|Tag(s):||Economy, Politics, Migration/Transportation, Urban-Life/Boosterism, War, Women|
|Course:||“Rise And Fall of the Slave South,” University of Virginia|
New to the Little Rock area, John Levering, a U.S. colonel from Indiana, needed a place for his family to live. Recently re-stationed to the city from New Orleans, he found the best hotel in town uncomfortable and unsuitable for a Union officer. In January 1865, Levering encountered a desirable solution. Levering casually visited a local, celebrated lady of society, a Mrs. S--, and informed her that he and his family would be moving in to her house. Levering cited several reasons in his diary as to his selection of this residence. Firstly, it was the comfortable looking home of a clergy man. Levering was informed that Mrs. S--'s religious husband was away from home fighting for the Rebel army. Also, the Arkansas family was wealthy, and this woman came from a plantation, which owned around 200 slaves at the war's commencement. Levering's proposal was initially rejected by Mrs. S-- who even cried at first sight of Levering and during various parts of their tense conversation. She feared he would take her house and her livelihood from her in order to benefit the Union army with a residence full of supplies and food. In addition, Mrs. S-- had already planned to provide her only spare room for her cousin who was returning from the Confederate army after receiving a severe injury. Levering flatly informed her that this ex-Rebel soldier would not be moving into her home. Levering eventually coerced her into submission; Mrs. S-- had no choice but to agree to co-inhabitance with this northern family. Levering asked her at what time they would dine every night; when her answer did not satisfy his schedule, Levering mandated a later supper time. At this point, Mrs. S-- was very discontented and greatly feared what others in society would think of her housing a Yankee colonel.
Eventually, a friendship grew between the Levering family, Mrs. S-- and her Arkansas lady friends who visited the house often. Mrs. Levering and Mrs. S-- became very intimate and both women were melancholy when the Union army left Little Rock and, in turn, the Leverings returned to Indiana. Levering notes his gratification of witnessing an earnest expression of regrets for my leaving, as were manifest, upon my coming. Dallas T. Herndon narrates that on September 10, 1863, Little Rock, Arkansas became a Union-controlled city, and everything north of the Arkansas River fell under northern control. Consequently, the inhabitants of the city adapted to northern presence, but the hearts of many Little Rock residents were overflowing with animosity and disdain. When Levering demanded to take up residence with an Arkansas lady and her family, the northern power over Little Rock, and other southern cities, was quite evident.

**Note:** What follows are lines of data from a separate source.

DFT results

When Ag2 Mg3 Rh1 [P4/mmm, No. 123] is calculated with PBEsol, the density of states within about 0.2 eV of the Fermi energy is 0.300 states/eV per atom, the Hill shear modulus is 40.07 GPa, the E_VRH is 103.7 GPa, the C11 is 131.7 GPa, the C12 is 62.72 GPa and the C13 is 69.73 GPa.
When MgSiAs2 (I-42d) is measured, the band gap is 1.83 eV. When chalcopyrite magnesium silicon arsenide is calculated with DD-RSH-CAM, the calculated electronic band gap is 1.84 eV.
We ran PBEsol on B6 Ti2 V1 [P6/mmm, No. 191] and found that its bulk modulus B0 is 276 GPa.
We ran r²SCAN on In1 Ir2 Pb1 [P4/mmm, No. 123] (remark: without LO-TO splitting) and found that its maximum zone-center phonon frequency (no LO-TO splitting) is 175 cm-1.
When Al1 As2 In3 P1 Sb1 [Cm, No. 8] is calculated with PBEsol+D3(BJ), the excess enthalpy over a mechanical mixture of Cmm2 In3AlAs2Sb2 and Cmm2 In3AlAs2P2 is 14.23 meV atom⁻¹.
When F [Cmce] (at 2 GPa) is calculated with r2SCAN+D3(BJ), the minimum optical phonon frequency ω_min at the Γ point (imaginary modes negative) is 37.44 cm-1.
When As1 In6 P1 S4 [C2/m, No. 12] is calculated with r2SCAN+SOC, the density of states within about 0.4 eV of the Fermi energy is 0.272 states/eV per atom.
When Ca2 P4 Sr1 Zn2 [C2/m, No. 12] is calculated with PBEsol+D3(BJ) (remark: doubtful: it includes the strain energy of another functional's geometry), the formation energy is -0.88 eV per atom.
When Fe1 Na1 O6 Pb2 [R3, No. 146] is calculated with HSE06, the V/N is 13.3 Å3/atom.
We ran r²SCAN on AgZrZnSn [Pmmm] and found that its density is 8.339 g/cm³, its avg. NN distance rNN is 2.950 Å, its unit cell dimension a is 4.119 Å, its length of lattice vector b is 4.224 Å, its unit-cell parameter c is 4.384 Å and its avg. NN distance at the Ag site (12 neighbors) is 3.001 Å.
We ran RPA@r2SCAN on Au2 Cs2 K1 P2 Rb1 [Pm, No. 6] and found that its formation energy is -0.52 eV per atom.
We ran r²SCAN on Sr3Bi2 (tristrontium dibismuthide) [R-3, No. 148] and found that its formation energy is -1.12 eV per atom.
We ran PBEsol on Pd1 Pt8 [I4/mmm, No. 139] and found that its formation energy is -0.01 eV per atom.
When In1 Ni5 [P-62m, No. 189] is calculated with PBEsol, the density is 9.564 g/cm³, the avg. NN distance rNN is 2.486 Å, the unit cell dimension a is 4.460 Å, the unit-cell parameter c is 4.115 Å and the avg. NN distance at the Ni site (12 neighbors) is 2.552 Å.
We ran optB88-vdW on H2 I4 Na1 Rb1 [I222, No. 23] and found that its V/N is 35.1 Å3/atom.
We ran r²SCAN on Cd1 Cu2 Se5 Zn2 [R3m, No. 160] and found that its formation energy is -0.51 eV per atom.
When Al3 As1 P1 Sb1 [C222, No. 21] (-3% uniaxial strain along [010], other dimensions held) is calculated with PBEsol, the calculated electronic band gap is 0.82 eV.
We ran SevenNet-l3i5 (machine-learned potential) on Ag5 Al4 Zn3 [Cm, No. 8] (remark: doubtful: the cell and its end members may not have kept one structure) and found that its excess enthalpy over a mechanical mixture of Cmcm Ag2Al and Cmcm Zn2Al is -18.54 meV atom⁻¹.
We ran PBEsol on S1 Sc1 Zr1 [P4/nmm, No. 129] and found that its C33 is 84.85 GPa, its C44 is 46.15 GPa, its direction-averaged Drude plasma frequency is 3.521 eV, its Drude ħω_p (ab-plane component) is 4.053 eV, its bare c-axis plasma frequency ωp,c is 2.082 eV and its direction-averaged ρλ is 15.55 10⁻¹⁶ Ω m².
When Al2 In3 P4 Sb1 [Imm2, No. 44] (+0.8% uniaxial strain along [100]) is calculated with r²SCAN, the E(ε) − E(0) is 0.491 meV atom⁻¹ and the uniaxial tensile stress (negative in compression) is 0.782 GPa.
When Cu2 P5 Sb1 Ti4 [Fmm2, No. 42] is calculated with PET-OMAD-S (machine-learned potential), the transverse elastic wave velocity in the polycrystal is 3.375 km/s and the Debye temperature from elastic constants is 456.8 K.
When Al1 In5 Sb6 [P-4m2, No. 115] is calculated with LDA, the V/N is 32.8 Å3/atom.
When Cu6 S4 Se4 Sn1 Te1 [Imm2, No. 44] is calculated with PBEsol, the calculated electronic band gap is 0.00 eV.
When Hf1 Li2 Zr1 [P4mm, No. 99] is calculated with PBEsol, the V/N is 20.9 Å3/atom.
We ran HSE06 on Mo1 Nb1 Pt4 [Pmmm, No. 47] and found that its bulk modulus B0 is 290 GPa.
When Ag2 As2 La1 [P-3m1, No. 164] is calculated with r²SCAN, the density of states within about 0.2 eV of the Fermi energy is 0.589 states/eV per atom, the direction-averaged Drude plasma frequency is 4.118 eV, the Drude ħω_p (ab-plane component) is 4.146 eV, the bare c-axis plasma frequency ωp,c is 4.061 eV, the direction-averaged ρλ is 15.39 10⁻¹⁶ Ω m² and the bulk resistivity × MFP, basal plane is 15.64 10⁻¹⁶ Ω m².
When Hf6 Se3 Te1 [Amm2, No. 38] (+0.5% biaxial strain in the (001) plane) is calculated with r2SCAN+D3(BJ), the V/N is 22.2 Å3/atom.
When Al1 K1 S2 [I-42d, No. 122] is calculated with r²SCAN, the CBM effective mass is 0.33 m_e.
We ran HSE06 on La1 Nb1 O6 Sr2 [R-3, No. 148] and found that its calculated electronic band gap is 4.82 eV.
We ran PBEsol on CuAlO2 (copper aluminum oxide) [C2/m, No. 12] and found that its C44 is 38.30 GPa, its ν_VRH is 0.304, its longitudinal acoustic velocity (polycrystalline average) is 7.552 km/s, its transverse elastic wave velocity in the polycrystal is 4.011 km/s and its Debye temperature from elastic constants is 620.9 K.
When C1 N1 Si1 Zr1 [R3m, No. 160] (on the lattice of AlZrCN) is calculated with LDA, the calculated electronic band gap is 0.00 eV.
We ran r²SCAN on CsHO [Cmc21] (on the lattice of RbHO) and found that its minimum optical phonon frequency ω_min at the Γ point (imaginary modes negative) is 77.07 cm-1, its average high-frequency dielectric constant is 3.092 and its isotropically averaged refractive index n(λ → ∞) is 1.758.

Women, in particular, experienced Union occupation, as they remained at home while their husbands fought in the war. Many homes housed Union soldiers who entreated these women to accommodate them. Levering, for example, listened disconcertingly to a southern woman's wishes. According to Herndon, women in Little Rock continued to aid the Confederate cause, sewing and helping as much as possible; and a monument in Little Rock even honors the Mothers of Arkansas for their sacrifices and labor. Both northerners and southerners alike found their new relationships challenging and confusing, but they adapted to the times. As the Civil War dragged on, southerners found themselves living side-by-side with Union soldiers, as southern cities fell across all parts of the South. he peculiar relationship between these two families illustrates the possible transgression of regional and ideological differences that many people faced during the Civil War. Levering is shocked that a clergyman's family could descend from a plantation bearing such a large quantity of slaves and also fight with religious zeal for slavery's continuance; the cultural differences between Levering and his southern tenants reflect the tensions, which were widespread during the occupation of an antebellum city. Their flourishing friendship, however, offered hope that large ideological differences could be bridged and the Union eventually might be reunited.